Perhaps I am extremely tired. No, I am extremely tired. There is no perhaps to it. I am working on a book chapter that is due in two weeks and I barely have an outline together. I am a very fast writer, however. But there just may not be enough hours in the day. I am grateful to blogging as it has helped me develop as a writer in that I can put thoughts onto “paper” very quickly. I am a stream of consciousnesses writer after all. However, academia is snooty and they may not appreciate my streams. One reviewer once provided me feedback that my writing was “too beautiful” and thus he felt compelled to reject my submission. Jokes on him as my paper was accepted. Despite it’s beauty. BAH HUMBUG. Is it too early in the year to use that phrase? We are inching closer and closer to Christmas, afterall.
Perhaps I have run out of things to say. Nah. I don’t believe that either. As a kid, besides Mimi, I was called a chatterbox. I just realized I didn’t finish my thoughts from above where I was telling you all about the countless things I need to do. The book chapter is just one bit. But I feel that I need to move on from that stream. I am getting to my overall point. I promise.
See, I feel the need to write today about that silly screen and notice that we get when trying to turn off our laptops (or turn on). If we try to turn them off. You know the message. The one that notes that we shouldn’t shut off our laptop just yet as it is done some silly update and upgrade despite our desire to not do so. Well, it may not be that we are anti-update. It’s just that we didn’t give it permission.
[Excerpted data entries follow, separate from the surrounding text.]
{"formula": "amorphous Si94Nb6 oxynitride with 60% N", "xc": "ML-r²SCAN+rVV10", "remark": "a learned potential made the glass", "density [g/cm^3]": 3.02}
{"formula": "amorphous Ta62Ge38", "xc": "ML-r²SCAN+rVV10", "remark": "a learned potential made the glass", "density [g/cm^3]": 13.27}
{"formula": "amorphous Ge13S87", "xc": "ML-r²SCAN+rVV10", "remark": "a learned potential made the glass", "density [g/cm^3]": 2.27}
{"formula": "amorphous Si24Sn48Te28", "xc": "ML-r²SCAN+rVV10", "remark": "a learned potential made the glass", "density [g/cm^3]": 5.27}
{"formula": "a-In0.4Sn0.36Si0.24O1.8", "xc": "ML-r²SCAN+rVV10", "remark": "a learned potential made the glass", "density [g/cm^3]": 5.69}
{"formula": "a-Ge0.72Si0.28O2", "xc": "ML-r²SCAN+rVV10", "remark": "a learned potential made the glass", "density [g/cm^3]": 3.24}
{"formula": "a-Ga0.54P0.32Si0.14O1.89", "xc": "ML-r²SCAN+rVV10", "remark": "a learned potential made the glass", "density [g/cm^3]": 3.50}
{"formula": "a-Zr0.87Sr0.13O1.87", "xc": "ML-r²SCAN+rVV10", "remark": "a learned potential made the glass", "density [g/cm^3]": 5.31}
{"formula": "a-Mo30Se49Te21", "xc": "ML-r²SCAN+rVV10", "remark": "a learned potential made the glass", "density [g/cm^3]": 5.51}
{"formula": "a-Zr0.5W0.3N0.2", "xc": "ML-DFT (r2SCAN)", "remark": "a learned potential made the glass", "density [g/cm^3]": 9.87}
{"formula": "Mo93Sn7 metallic glass", "xc": "ML-DFT (r2SCAN)", "remark": "a learned potential made the glass", "density [g/cm^3]": 9.82}
{"formula": "a-Si0.91Al0.09OxNy (N/(N+O) = 0.72)", "xc": "ML-r²SCAN+rVV10", "remark": "a learned potential made the glass", "density [g/cm^3]": 2.93}
{"formula": "a-La0.65Si0.35OxNy (N/(N+O) = 0.5)", "xc": "ML-r²SCAN+rVV10", "remark": "a learned potential made the glass", "density [g/cm^3]": 5.49}
{"formula": "a-In0.57Ta0.29W0.14O2", "xc": "ML-r²SCAN+rVV10", "remark": "a learned potential made the glass", "density [g/cm^3]": 7.26}
{"formula": "amorphous Si76Zr21Mg3 oxynitride with 36% N", "xc": "ML-r²SCAN+rVV10", "remark": "a learned potential made the glass", "density [g/cm^3]": 3.26}
{"formula": "a-Ba0.54Zr0.29La0.17O1.375", "xc": "ML-r²SCAN+rVV10", "remark": "a learned potential made the glass", "density [g/cm^3]": 5.47}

K3Cu3Sb2 (#166) by ML-DFT-r2SCAN => mean electron effective mass 0.37 electron masses
Na15Li5Ag4Te12 (#186) by ML-DFT-r2SCAN => mean electron effective mass 0.229 electron masses
Fr3SbSe4 (Pnma) by ML-r2SCAN+rVV10 => mean electron effective mass 0.60 electron masses
GeSiSe3 (#12) by ML-DFT-r2SCAN => mean electron effective mass 0.37 electron masses
RbNbV2O8 (#11) by ML-DFT-r2SCAN => mean electron effective mass 3.1 electron masses
SrCdS2 (#62) by ML-r2SCAN, without spin-orbit coupling, over all directions => mean electron effective mass 0.30 electron masses
La3H6SO5PZn (#14) by ML-r2SCAN+rVV10 => mean electron effective mass 2.47 electron masses
AcAgTeSe (#19) by ML-r2SCAN+rVV10 => mean electron effective mass 0.51 electron masses
TlZnCrO5 (#14) by ML-r2SCAN+U => mean electron effective mass 5.2 electron masses
Rb6Te2Pd3Se4Br6 (#65) by ML-r2SCAN+rVV10 => mean electron effective mass 0.58 electron masses
MgNbWO5 (#148) by ML-DFT-r2SCAN => mean electron effective mass 4.4 electron masses
CaTeO4 (#14) by ML-DFT-r2SCAN => mean electron effective mass 0.53 electron masses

At the ML-r2SCAN+rVV10 level, Hf (0001)/Co₂Si (100) (remark: this method failed a lab check) shows a work of separation of 5.49 J/m².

ML estimates for materials that may not exist (not first-principles results):

With ML-r2SCAN meta-GGA, we obtain for full-Heusler LiRhGa₂ (211) a surface energy γ of 1.13 J/m^2.
With ML-r2SCAN with HSE06 band edges, we obtain for GaAs(001) contacted by ErAu (remark: this method failed a lab check; 4f levels left out) a barrier height ΦBn of 0.25 eV.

Estimates, from a fitted model

Columns: ML-estimated thermal conductivity k [W/(m K)]; ML-estimated highest optical mode frequency [cm^-1]; ML-estimated polycrystalline Young's modulus [gigapascals]
Zn$_{0.87}$Be$_{0.13}$Te is 5.0 406 65
Tb3SbSeS7 is 0.9 379 78
BP$_{0.991}$N$_{0.009}$ is 220 823 360
Nb$_2$PdS$_6$ is 13 443 63
Ba$_2$CdF$_6$ is 1.8 424 68
NbGeC$_9$I$_3$F$_7$ is 1.6 1766 14
Cu$_3$NbS$_{3.1}$Se$_{0.9}$ is 3.0 427 66
Zr$_{0.9}$Ti$_{0.1}$PdSb is 3.2 241 110
Ge$_3$P$_4$Pd is 8 395 120
RbBeP$_3$O$_9$ is 1.9 1306 68
Ca$_4$PrGa$_3$O$_{10}$ is 2.2 760 120
YBiSe$_2$O is 1.5 433 75
ScPdGe$_{0.94}$Si$_{0.06}$ is 12 292 160
P2BaS6 is 1.4 597 30
TiO$_5$ is 3.4 1180 57
Sc$_{0.96}$V$_{0.04}$N$_{0.83}$O$_{0.15}$ is 14 564 340
GdAs$_{0.98}$P$_{0.02}$O$_4$ is 7.3 885 140
La$_2$Ag$_6$Ge$_4$Se$_5$S$_9$ is 0.28 392 48
Cd$_2$GeSiP$_4$ is 8 471 100
PrCuSeO is 2.2 443 90
Mg$_3$(CoS$_3$)$_2$ is 2.7 391 80
Ca$_{0.8}$Ge$_{0.2}$Te is 1.1 192 61
LiTlS2 is 2.3 411 38
Mg$_6$PbO$_8$ is 5.7 610 220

A fitted model's guesses for materials that may not exist

Compound & Space group & Theory & Result \\
\hline
Y3InO6 & R-3 & ML-HSE06, on the structure from r²SCAN+rVV10 & high-frequency dielectric constant 3.65 \\
HfMgO$_6$Y$_2$ & Ibca, #73 & ML-HSE06 & high-frequency dielectric constant 3.55 \\
As$_2$Se$_3$Si$_3$ & P1, #1 & ML-HSE06 & high-frequency dielectric constant 7.43 \\
ordered Sr$_{0.75}$Ca$_{2.25}$WO$_6$ & P2$_1$/c, #14 & ML-HSE06 & high-frequency dielectric constant 3.83 \\
Ga$_2$O$_6$Sr$_3$ & R$\bar{3}$, #148 & ML-HSE06 & high-frequency dielectric constant 3.11 \\
GaO$_3$V & P6$_3$/mmc, #194 & ML-r²SCAN+U and HSE06 & high-frequency dielectric constant 4.44 \\
AlFeGdInO$_6$ & Pmm2, #25 & ML-r2SCAN & electronic contribution to the dielectric constant from r2SCAN 4.71 \\
BeS$_4$Sb$_3$Sr$_4$TaTe$_2$ & P$\bar{1}$, #2 & ML-r2SCAN & electronic contribution to the dielectric constant from r2SCAN 9.1 \\
Pr1 S3 Si1 & P21/c & ML-r²SCAN and r²SCAN+rVV10 & high-frequency dielectric constant 6.00 \\
BaIrO$_9$TaU & P312, #149 & ML-r²SCAN and HSE06 & high-frequency dielectric constant 4.58 \\
nickel nitrate (Ni(NO$_3$)$_2$) & Pa$\bar{3}$, #205 & ML-HSE06 & high-frequency dielectric constant 2.62 \\
ordered Mg$_{0.5}$Zn$_{0.5}$Te & P$\bar{3}$c1, #165 & ML-HSE06 & high-frequency dielectric constant 7.18 \\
# Machine-learning estimates for real and hypothetical materials (not simulated directly)

Ti<sub>2</sub>Te<sub>2</sub>S (P2<sub>1</sub>/m)
functional: ML-DFT-r2SCAN
modulus of rigidity (G): 27.7 GPa

Pt<sub>2</sub>Rh<sub>3</sub> (100) surface (P2<sub>1</sub>/m)
functional: ML-RPBE
H adsorption energy (RPBE): -0.44 eV

Ca on amorphous Al2O3
functional: ML-DFT-r2SCAN
remark: a learned potential made the glass
unrelaxed work of adhesion: 2.82 J/m²

Ba<sub>6</sub>Au<sub>2</sub>P (Pnnm)
functional: ML-DFT-r2SCAN
predicted bandgap: 0.00 eV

Estimates, from a fitted model

Columns: ML-estimated thermal conductivity [W/(m K)]; ML-estimated atomic volume Ω [Å³]
Nd₀.₀₄Yb₀.₉₆VO₄ 4.09, 13.0
Ni₄P₄S₅ 11.0, 14.9
ISb₃ 0.88, 34
Tb₃Al₅Si₃O₁₈ 3.49, 10.8
ordered Cs₀.₅Li₁.₅O [Pnma] 2.11, 14.4
BeTe0.8S0.2 18.9, 20
CaYb₂BiSeO₃ 1.76, 18.3
OS 4.33, 19.5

And, yet it does it of its own free will. Yes, sure. I postponed the update countless times. But I had a reason for that. I am busy. And, I don’t care to think about it.
But it is not just the silly technology update that bothers me. It is that this is just one part of life that seems to be going that way. So many things in life need an update. And often those updates are forced upon us. And, really I am not talking just about technology and our electronic devices. It is everything. And. I am tired of it. Let me stay in my bubble every once in a while. Let me enjoy nothingness and stasis. And a static way of being. Even for just a few minutes. Don’t get me wrong. I love change. I love technology. I have every electronic device imaginable from Alexa, to fitbit, to smartwatch, to iPod (who has that anymore?) to iPad to four laptops to a desktop and so forth. But sometimes at 5pm on a Saturday night I just want quiet. Even for just a second. And that includes my laptop NOT talking to me and forcing an update upon me.
That’s it. Now I have to go back to writing my book chapter. May it be beautiful just to irk the reviewer and may it be quiet for a few hundred words. Whatever that may mean.